Best Supporting Actor: Matthias Schoenaerts for The Drop - This Belgian actor has come on strong in recent years, with superb performances in Rust and Bone and Bullhead, where his director was also The Drop’s Michael Roskam. As Tom Hardy's nemesis in this underrated drama of Brooklyn bar operators under the thumb of organized crime, Schoenaerts is both quietly intimidating and darkly magnetic.


Best Supporting Actress: Melissa Benoist for Whiplash - Sure, Tilda Swinton's hilarious turn as the dystopian disciplinarian in Snowpiercer was the glaring omission, but she's gotten plenty of attention for her memorably over-the-top role. Benoist makes a big impression more quietly and with very little screen time as the girl Miles Teller pursues and later rejects in the name of musical perfection. Benoist's heartbroken kiss-off to Teller at a diner is played perfectly.


Best Director: James Gray for The Immigrant - I’ll be happy as a clam to see Richard Linklater walk away with the award for Boyhood, as many expect he will. But Gray's delicate, classical visual craftsmanship deserved some recognition and might have received it had The Weinstein Company not treated the movie like an unwanted stepchild.

Best Adapted Screenplay: Dennis Lehane for The Drop - Lehane's books have been brought to the screen effectively before (Mystic River, Shutter Island), but this time the author did it himself with a terrific adaptation of his short story "Animal Rescue." Lehane must really be fond of this story, because after writing the screenplay he also expanded it into a novel.


Best Original Screenplay: Jim Jarmusch for Only Lovers Left Alive - Indie cinema icon Jarmusch is so celebrated as a stylist that not enough attention is paid to his equally distinctive writing.

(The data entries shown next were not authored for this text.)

PBEsol run on MgCdO2 (Pmmn) finished: orientationally averaged effective hole mass (harmonic average) = 1.296 m_e, Voigt–Reuss–Hill shear modulus = 70.42 GPa, modulus of elasticity (Hill average) = 182.5 GPa, Poisson's ratio νH in the Hill approximation = 0.296, polycrystalline longitudinal elastic wave velocity vl = 6.258 km/s
PBEsol run on Zn2HfTiO6 (R3) finished: Debye temperature from elastic constants = 503.9 K
HSE06 run on Ir₂CaC₂ (Fddd) finished: computed bandgap energy = 0.0 eV
HSE06 run on HfCaP (P4/nmm) finished: computed bandgap energy = 0.0 eV
rVV10 run on Pt₂HfS₃Se₃ (Cm) finished: volume = 22 Å^3/atom
SevenNet-0 (machine-learned potential) run on Sc₆As₃TeSe₂ (C2/m) finished: volume = 22 Å^3/atom
BLYP run on MgSeO₄ (magnesium selenate) (Pmn2₁) (remark: doubtful: it includes the strain energy of another functional's geometry) finished: formation energy = -1.3 eV per atom [measured: MgSeO4 (phase not stated): formation enthalpy = -968.51 kJ/mol (298 K)]
SevenNet-l3i5+D3(BJ) (machine-learned potential) run on BaCaGe4O10 (P1) finished: Voigt–Reuss–Hill shear modulus = 47.50 GPa, modulus of elasticity (Hill average) = 124.6 GPa, ω_max(Γ) of the simulation cell = 794.1 cm⁻¹, Poisson's ratio νH in the Hill approximation = 0.312, polycrystalline longitudinal elastic wave velocity vl = 5.724 km/s, transverse acoustic velocity vT in polycrystalline form = 2.994 km/s
HSE03 run on Pt₄Pd₄Zr (Cm) finished: volume = 15 Å^3/atom
LDA+SOC run on Cu2SnS3 (Imm2), at 12 GPa finished: DOS within ~0.2 eV of EF = 0.032 states/eV per atom
vdW-DF-cx run on BaSrPdAg (Amm2), -2% biaxial strain in the (001) plane finished: computed bandgap energy = 0.0 eV
WC run on PtLaMgGe₂ (I4̄m2) finished: volume = 20 Å^3/atom
r2SCAN run on MoYO₃ (Pnma), uniaxial [001] strain of -1.2% (remark: not the ground state) finished: volume = 12 Å^3/atom
r2SCAN run on cubic perovskite strontium ferrate(IV) (Pm3̄m), under biaxial strain of -1.5% in the (110) plane finished: DOS within ~0.2 eV of EF = 0.177 states/eV per atom, spin polarization near the Fermi level = 0.43 %, maximum local spin moment = 3.193 Bohr magnetons, strain energy = 5.435 meV per atom, avg. in-plane stress (+ = tension) = -5.306 GPa [measured: unstrained SrFeO3 (perovskite, Pm-3m): ordered moment = 2.7 μB (for Fe, 77 K, helical spin structure)]
r2SCAN run on Lu2ZrP3 (I4/mmm) finished: theoretical density = 7.406 g/cc, average nearest-neighbor distance = 2.691 angstrom, mean nearest-neighbour (NN) distance of lutetium for a coordination number of 6 = 2.720 angstrom
HSE06 run on SnTiSe₂Te₂ (C2/m) finished: computed bandgap energy = 0.0 eV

His witty, melancholy take on vampire mythology is packed with rich, sometimes poetic dialogue.


Best Cinematography: Peter Flinckenberg for Concrete Night - Let's give the Academy credit for nominating the black-and-white Polish drama Ida in this category. Though that film has been a bit overrated overall, it does have a memorably stark visual palette. Still, as black-and-white foreign films go, this Finnish tale of troubled siblings (which was submitted for Best Foreign Language Film consideration, but didn't make the Academy's cut) is a true dazzler. From its high-contrast scenes of realism to evocative dream imagery, it displays real beauty in every frame.


Best Foreign Language Film: 7 Boxes - While Concrete Night would also be fully deserving of this honor, the Academy tends to lean toward serious movies and overlooks well-crafted entertainment, so the inclusion of this fast-paced thriller from Paraguay would buck that trend. It paints a portrait of the underclass in that country within genre boundaries: wheelbarrows in a street market take the place of cars on the highway. With well-drawn characters in a tightly crafted story, 7 Boxes has qualities a lot of bland Hollywood chase films would do well to emulate.